Activity: According to the text on Riker mounts, for what were these mounts originally made?

Riker Mounts

-how to use them to easily high-light your collection.


Riker mounts are the easiest possible way to protect and show-off

your collection of smallish items. Simple elegant boxes, -padded

inside and with a tempered glass window.


Turns out the Riker Mounts got their start about 70 years ago.  They were originally made for butterflies.  Used for everything else too.  You will find them sold all over the net, and often by companies that also sell the where-with-all to store and display jewelry.  (None of them do it with wood like we do, however.)

What they is, is -is essentially a nice flat cardboard box with a window in the lid. They come in a wide variety of sizes, from the small end of about 3" x 4" x 3/4" thick, to a large of 14" x 20" x 2" high. It's not card-board actually, it's high quality press board or chip-board lined with a generous layer of poly-fill batting.* The lid is a simple frame inset with a pane of tempered glass. It's all covered with nice black paper. Long pins at each corner hold the lid in place. It sounds cheap as I describe it, but they are really an elegant little product. And the are MADE IN AMERICA -North Carolina actually.

Recorded information:
Relaxed structures: Pbcn W2C(010) on Fm-3m Au(111)

3 cells of W2C(010) on 10 of Au(111), with [001] along [1-21]; the film is strained by +3.0% and −3.0% in the plane and −0.3% along its normal. The learned potential PET-MAD placed the film on the substrate, for up to three pairs of terminations. DFT then relaxed up to 6 Å on each side of the interface, with the rest of the substrate held and the rest of the film rigid, and the same atoms of each slab alone.

The interface (50 Au, 24 C and 48 W atoms), relaxed in r2SCAN+rVV10:
122
Lattice="0 5.0357 0 -14.5368 0 0 0 0 35.84" pbc="T T F"
Au -14.535 1.676 6.675
Au -11.628 1.676 6.675
Au -8.721 1.676 6.675
Au -5.813 1.676 6.675
Au -2.906 1.676 6.675
Au -13.082 4.194 6.675
Au -10.174 4.194 6.675
Au -7.267 4.194 6.675
Au -4.36 4.194 6.675
Au -1.452 4.194 6.675
Au -13.083 2.514 9.103
Au -10.176 2.514 9.103
Au -7.268 2.514 9.103
Au -4.361 2.514 9.103
Au -1.454 2.514 9.103
Au -11.629 5.032 9.103
Au -8.722 5.032 9.103
Au -5.814 5.032 9.103
Au -2.907 5.032 9.103
Au 0 5.032 9.103
Au -13.083 0.839 11.474
Au -10.176 0.839 11.474
Au -7.268 0.839 11.474
Au -4.361 0.839 11.474
Au -1.454 0.839 11.474
Au -11.629 3.357 11.474
Au -8.722 3.357 11.474
Au -5.815 3.357 11.474
Au -2.907 3.357 11.474
Au 0 3.357 11.474
Au -0.005 1.639 13.807
Au -11.617 1.679 13.779
Au -8.746 1.666 13.822
Au -5.821 1.672 13.832
Au -13.122 4.23 13.837
Au -4.36 4.232 13.797
Au -2.888 1.69 13.87
Au -10.178 4.193 13.867
Au -7.243 4.221 13.863
Au -1.435 4.171 13.966
Au -13.023 2.495 16.045
Au -7.328 2.467 16.124
Au -4.429 2.649 16.137
Au -11.659 0.05 16.216
Au -8.762 4.995 16.247
Au -2.963 5.001 16.198
Au -1.27 2.089 16.295
Au -10.23 2.546 16.284
Au -5.802 0.105 16.516
Au -0.194 4.563 16.898
C -12.751 0.086 18.337
C -8.056 0.041 18.397
C -3.176 5.035 18.437
W -4.272 1.632 18.537
W -13.934 1.728 18.496
W -9.018 1.755 18.516
W -11.778 3.392 18.466
W -2.149 3.354 18.528
W -6.907 3.454 18.539
C -10.427 2.565 19.846
C -5.589 2.547 19.889
C -0.751 2.542 19.867
W -14.082 4.265 19.866
W -11.657 0.884 19.983
W -6.801 0.881 19.971
W -1.987 0.872 20.002
W -9.193 4.243 20.009
W -4.37 4.198 20.014
W -14.009 1.714 21.394
W -9.195 1.729 21.427
W -11.685 3.403 21.397
W -6.849 3.401 21.437
W -1.978 3.392 21.433
C -10.441 0.046 21.474
C -5.598 0.035 21.483
C -0.71 0.032 21.452
W -4.338 1.703 21.451
W -11.625 0.892 22.967
W -6.777 0.894 22.973
W -1.921 0.875 22.958
C -12.855 2.56 22.975
C -8.019 2.561 22.99
C -3.154 2.553 22.989
W -14.083 4.226 22.96
W -9.251 4.236 22.968
W -4.401 4.22 22.974
C -12.855 0.04 24.445
C -8.009 0.04 24.445
C -3.164 0.04 24.445
W -14.106 1.722 24.486
W -9.26 1.722 24.486
W -4.415 1.722 24.486
W -11.604 3.392 24.486
W -6.758 3.392 24.486
W -1.913 3.392 24.486
W -11.675 0.871 25.984
W -6.83 0.871 25.984
W -1.984 0.871 25.984
C -10.433 2.559 26.007
C -5.587 2.559 26.007
C -0.742 2.559 26.007
W -14.033 4.245 25.985
W -9.188 4.245 25.985
W -4.342 4.245 25.985
C -10.433 0.04 27.512
C -5.587 0.04 27.512
C -0.742 0.04 27.512
W -14.036 1.712 27.499
W -9.191 1.712 27.499
W -4.345 1.712 27.499
W -11.67 3.398 27.503
W -6.824 3.398 27.503
W -1.978 3.398 27.503
W -11.831 0.896 28.845
W -6.986 0.896 28.845
W -2.14 0.896 28.845
W -13.883 4.213 28.845
W -9.037 4.213 28.845
W -4.192 4.213 28.845
C -12.856 2.557 29.136
C -8.011 2.557 29.136
C -3.165 2.557 29.136

The strained slab of Pbcn W2C(010) alone (24 C and 48 W atoms), relaxed in r2SCAN+rVV10:
72
Lattice="0 5.0357 0 -14.5368 0 0 0 0 24" pbc="T T F"
C -12.853 0.055 6.537
C -8.007 0.056 6.537
C -3.162 0.055 6.537
W -13.831 1.738 6.838
W -8.986 1.738 6.838
W -4.139 1.738 6.838
W -11.871 3.411 6.838
W -7.027 3.411 6.838
W -2.179 3.41 6.838
C -10.429 2.575 8.139
C -5.583 2.575 8.137
C -0.737 2.575 8.138
W -11.685 0.909 8.252
W -6.84 0.909 8.253
W -1.994 0.909 8.252
W -14.017 4.24 8.254
W -9.172 4.24 8.254
W -4.326 4.24 8.255
C -10.429 0.057 9.721
C -5.583 0.057 9.721
C -0.738 0.057 9.721
W -14.041 1.734 9.707
W -9.195 1.734 9.707
W -4.349 1.734 9.707
W -11.663 3.415 9.707
W -6.817 3.415 9.707
W -1.972 3.415 9.707
W -11.616 0.901 11.235
W -6.771 0.901 11.235
W -1.925 0.901 11.235
W -14.086 4.247 11.235
W -9.241 4.247 11.235
W -4.395 4.247 11.235
C -12.851 2.574 11.263
C -8.006 2.574 11.263
C -3.16 2.574 11.263
C -12.852 0.057 12.721
C -8.006 0.057 12.721
C -3.161 0.057 12.721
W -14.103 1.739 12.763
W -9.257 1.739 12.763
W -4.412 1.739 12.763
W -11.601 3.41 12.763
W -6.755 3.41 12.763
W -1.91 3.41 12.763
W -11.672 0.889 14.261
W -6.827 0.889 14.261
W -1.981 0.889 14.261
C -10.43 2.576 14.283
C -5.584 2.576 14.283
C -0.738 2.576 14.283
W -14.03 4.262 14.262
W -9.185 4.262 14.262
W -4.339 4.262 14.262
C -10.43 0.058 15.788
C -5.584 0.058 15.788
C -0.738 0.058 15.788
W -14.033 1.729 15.775
W -9.188 1.729 15.775
W -4.342 1.729 15.775
W -11.666 3.415 15.779
W -6.821 3.415 15.779
W -1.975 3.415 15.779
W -11.828 0.913 17.121
W -6.982 0.913 17.121
W -2.137 0.913 17.121
W -13.88 4.231 17.121
W -9.034 4.231 17.121
W -4.188 4.231 17.121
C -12.853 2.574 17.412
C -8.008 2.574 17.412
C -3.162 2.574 17.412

The interface (50 Au, 24 C and 48 W atoms), relaxed in r2SCAN+rVV10:
122
Lattice="0 5.0357 0 -14.5368 0 0 0 0 35.84" pbc="T T F"
Au -14.535 1.676 6.702
Au -11.628 1.676 6.702
Au -8.721 1.676 6.702
Au -5.813 1.676 6.702
Au -2.906 1.676 6.702
Au -13.082 4.194 6.702
Au -10.174 4.194 6.702
Au -7.267 4.194 6.702
Au -4.36 4.194 6.702
Au -1.452 4.194 6.702
Au -13.083 2.514 9.13
Au -10.176 2.514 9.13
Au -7.268 2.514 9.13
Au -4.361 2.514 9.13
Au -1.454 2.514 9.13
Au -11.629 5.032 9.13
Au -8.722 5.032 9.13
Au -5.814 5.032 9.13
Au -2.907 5.032 9.13
Au 0 5.032 9.13
Au -13.083 0.839 11.501
Au -10.176 0.839 11.501
Au -7.268 0.839 11.501
Au -4.361 0.839 11.501
Au -1.454 0.839 11.501
Au -11.629 3.357 11.501
Au -8.722 3.357 11.501
Au -5.815 3.357 11.501
Au -2.907 3.357 11.501
Au 0 3.357 11.501
Au -14.518 1.667 13.844
Au -13.085 4.153 13.848
Au -7.255 4.223 13.84
Au -1.458 4.193 13.842
Au -11.606 1.655 13.876
Au -8.712 1.715 13.85
Au -5.83 1.702 13.87
Au -2.9 1.675 13.896
Au -10.152 4.223 13.928
Au -4.341 4.195 13.853
Au -10.18 2.505 16.224
Au -4.359 2.472 16.241
Au -1.434 2.534 16.233
Au -5.736 5.023 16.206
Au -0.045 5.014 16.205
Au -8.594 0.171 16.286
Au -13.027 2.364 16.303
Au -7.309 2.671 16.308
Au -11.736 4.856 16.284
Au -2.897 5.009 16.305
C -10.163 2.497 18.413
C -5.274 2.498 18.371
C -0.511 2.502 18.37
W -1.745 0.929 18.58
W -11.454 0.989 18.624
W -6.623 1 18.571
W -13.702 4.001 18.581
W -8.868 4 18.612
W -4.034 4.067 18.592
W -13.706 1.632 19.902
W -4.028 1.645 19.922
W -6.616 3.368 19.902
W -1.756 3.351 19.925
C -10.157 5.015 19.869
C -5.331 5.028 19.855
C -0.46 5.008 19.858
W -8.883 1.62 19.956
W -11.436 3.376 19.958
W -11.325 0.809 21.495
W -6.477 0.804 21.468
W -1.618 0.808 21.482
C -12.593 2.495 21.478
C -7.728 2.502 21.477
C -2.894 2.498 21.473
W -13.845 4.193 21.47
W -8.995 4.187 21.494
W -4.168 4.192 21.481
C -12.594 5.017 22.939
C -7.729 5.016 22.939
C -2.893 5.017 22.933
W -13.833 1.673 22.972
W -8.98 1.673 22.982
W -4.138 1.672 22.97
W -11.343 3.325 22.983
W -6.489 3.325 22.971
W -1.65 3.325 22.971
W -11.417 0.806 24.49
W -6.572 0.806 24.49
W -1.726 0.806 24.49
C -10.162 2.499 24.513
C -5.316 2.499 24.513
C -0.471 2.499 24.513
W -13.749 4.19 24.492
W -8.904 4.19 24.492
W -4.058 4.19 24.492
W -13.75 1.676 25.976
W -8.904 1.676 25.976
W -4.059 1.676 25.976
W -11.42 3.32 25.976
W -6.574 3.32 25.976
W -1.729 3.32 25.976
C -10.162 5.016 25.969
C -5.316 5.016 25.969
C -0.471 5.016 25.969
W -11.285 0.839 27.551
W -6.439 0.839 27.551
W -1.593 0.839 27.551
C -12.586 2.496 27.562
C -7.74 2.496 27.562
C -2.895 2.496 27.562
W -13.886 4.155 27.553
W -9.041 4.155 27.553
W -4.195 4.155 27.553
W -13.893 1.503 28.777
W -9.048 1.503 28.777
W -4.202 1.503 28.777
W -11.287 3.495 28.778
W -6.441 3.495 28.778
W -1.596 3.495 28.778
C -12.586 5.019 29.132
C -7.74 5.019 29.132
C -2.895 5.019 29.132

The strained slab of Pbcn W2C(010) alone (24 C and 48 W atoms), relaxed in r2SCAN+rVV10:
72
Lattice="0 5.0357 0 -14.5368 0 0 0 0 24" pbc="T T F"
C -10.161 2.501 6.603
C -5.315 2.501 6.602
C -0.47 2.501 6.603
W -11.456 0.977 6.956
W -6.61 0.977 6.956
W -1.765 0.977 6.956
W -13.711 4.026 6.956
W -8.865 4.026 6.956
W -4.02 4.026 6.956
W -13.706 1.643 8.153
W -8.861 1.643 8.153
W -4.015 1.643 8.153
W -11.46 3.36 8.152
W -6.615 3.36 8.152
W -1.769 3.36 8.152
C -10.161 5.019 8.162
C -5.315 5.019 8.162
C -0.469 5.019 8.162
C -12.583 2.501 9.727
C -7.738 2.501 9.727
C -2.892 2.501 9.727
W -11.306 0.81 9.764
W -6.46 0.81 9.764
W -1.615 0.81 9.764
W -13.861 4.193 9.764
W -9.015 4.193 9.764
W -4.169 4.193 9.764
C -12.584 5.019 11.208
C -7.738 5.019 11.208
C -2.892 5.019 11.208
W -13.82 1.685 11.253
W -8.975 1.685 11.253
W -4.129 1.685 11.253
W -11.346 3.318 11.252
W -6.5 3.318 11.253
W -1.655 3.318 11.253
W -11.416 0.809 12.763
W -6.571 0.809 12.763
W -1.725 0.809 12.763
C -10.161 2.502 12.786
C -5.315 2.502 12.786
C -0.47 2.502 12.786
W -13.748 4.193 12.766
W -8.903 4.193 12.766
W -4.057 4.193 12.766
W -13.749 1.679 14.249
W -8.903 1.679 14.249
W -4.058 1.679 14.249
W -11.419 3.323 14.249
W -6.574 3.323 14.249
W -1.728 3.323 14.249
C -10.161 5.019 14.242
C -5.315 5.019 14.242
C -0.47 5.019 14.242
W -11.284 0.842 15.825
W -6.438 0.842 15.825
W -1.593 0.842 15.825
C -12.585 2.499 15.835
C -7.74 2.499 15.835
C -2.894 2.499 15.835
W -13.885 4.158 15.826
W -9.04 4.158 15.826
W -4.194 4.158 15.826
W -13.892 1.506 17.05
W -9.047 1.506 17.05
W -4.201 1.506 17.05
W -11.286 3.498 17.052
W -6.441 3.498 17.052
W -1.595 3.498 17.052
C -12.585 5.022 17.406
C -7.739 5.022 17.406
C -2.894 5.022 17.406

The answer: Butterflies.